I support pretty much everything, with SIMD optimizations for Intel and ARM (including M1). Arasan's code works on both little- and big-endian systems. At one point I used PolarHome (http://aix.polarhome.com/) for testing - they had a variety of hardware and software systems available for remote shell access, but that site is no longer operating.

[smatovic]

Haha, IBM POWER7 (VMX+VSX) and SPARC T4 (v9+VIS3) multisocket servers are available for 200 to 400 bucks on ebay

--
Srdja

[jdart]

IBM POWER7 (VMX+VSX) and SPARC T4 (v9+VIS3) multisocket servers are available for 200 to 400 bucks on ebay

True, but one of the problems with older hardware is that you also have older software. In particular, it can be hard to get a modern C++ compiler for these machines, unless you can build GCC from source (and have the disk/CPU to do that).

[flok]

What CPU architectures do you support?

Anything exporting the posix api as well as the esp32 microcontroller.

[smatovic]

IBM POWER7 (VMX+VSX) and SPARC T4 (v9+VIS3) multisocket servers are available for 200 to 400 bucks on ebay

True, but one of the problems with older hardware is that you also have older software. In particular, it can be hard to get a modern C++ compiler for these machines, unless you can build GCC from source (and have the disk/CPU to do that).

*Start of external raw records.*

Output of a DFT surrogate for known or invented materials (not simulated directly):

Calculations on Nb2C (P-31m) with ML-r²SCAN yield a vibrational free energy (50 K) of 61.2 meV/atom.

Learned estimates of DFT results for real and hypothetical materials (not simulated directly):

- SiO2 (110) (I-42d)/Cu2ZnSnS4 (100) (I-4) heterojunction: ML-r2SCAN+rVV10 with HSE06 band edges VBM of the film relative to the substrate -3.85 eV
- Mo2SrSi2 (P4/mbm): ML-PBEsol incompressibility 139 GPa
- Ba2CdB6O12(11-20) surface (R-3, rhombohedral): ML-r2SCAN ionization potential (IP) 5.92 eV
- amorphous Ga9Si6Se27S58: ML-r2SCAN+D3 (remark: a learned potential made the glass) estimated bandgap without tail states 1.71 eV
- bilayer CuTe2Br: ML-r2SCAN+rVV10 (remark: this method failed a lab check) work of adhesion (W_ad) 0.314 J m⁻²
- Co8ClO8F7 (P2_1/c, monoclinic): ML-r2SCAN+U effective mass of holes 7.1 m_0
- Ag (silver), dilute Li dopant: ML-r2SCAN solution energy referenced to the solute's elemental chemical potential -0.28 eV
- manganese zinc tungsten oxide (Mn2Zn3W6O16) (Pc, monoclinic): ML-HSE06 estimated bandgap energy 1.75 eV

True, outdated tool-chain on outdated OS...

--
Srdja

[syzygy]

IBM POWER7 (VMX+VSX) and SPARC T4 (v9+VIS3) multisocket servers are available for 200 to 400 bucks on ebay

True, but one of the problems with older hardware is that you also have older software. In particular, it can be hard to get a modern C++ compiler for these machines, unless you can build GCC from source (and have the disk/CPU to do that).

If the machine is not powerful enough to build GCC from source, then a cross-compiler can help.
You can even do profile-guided optimisation with qemu.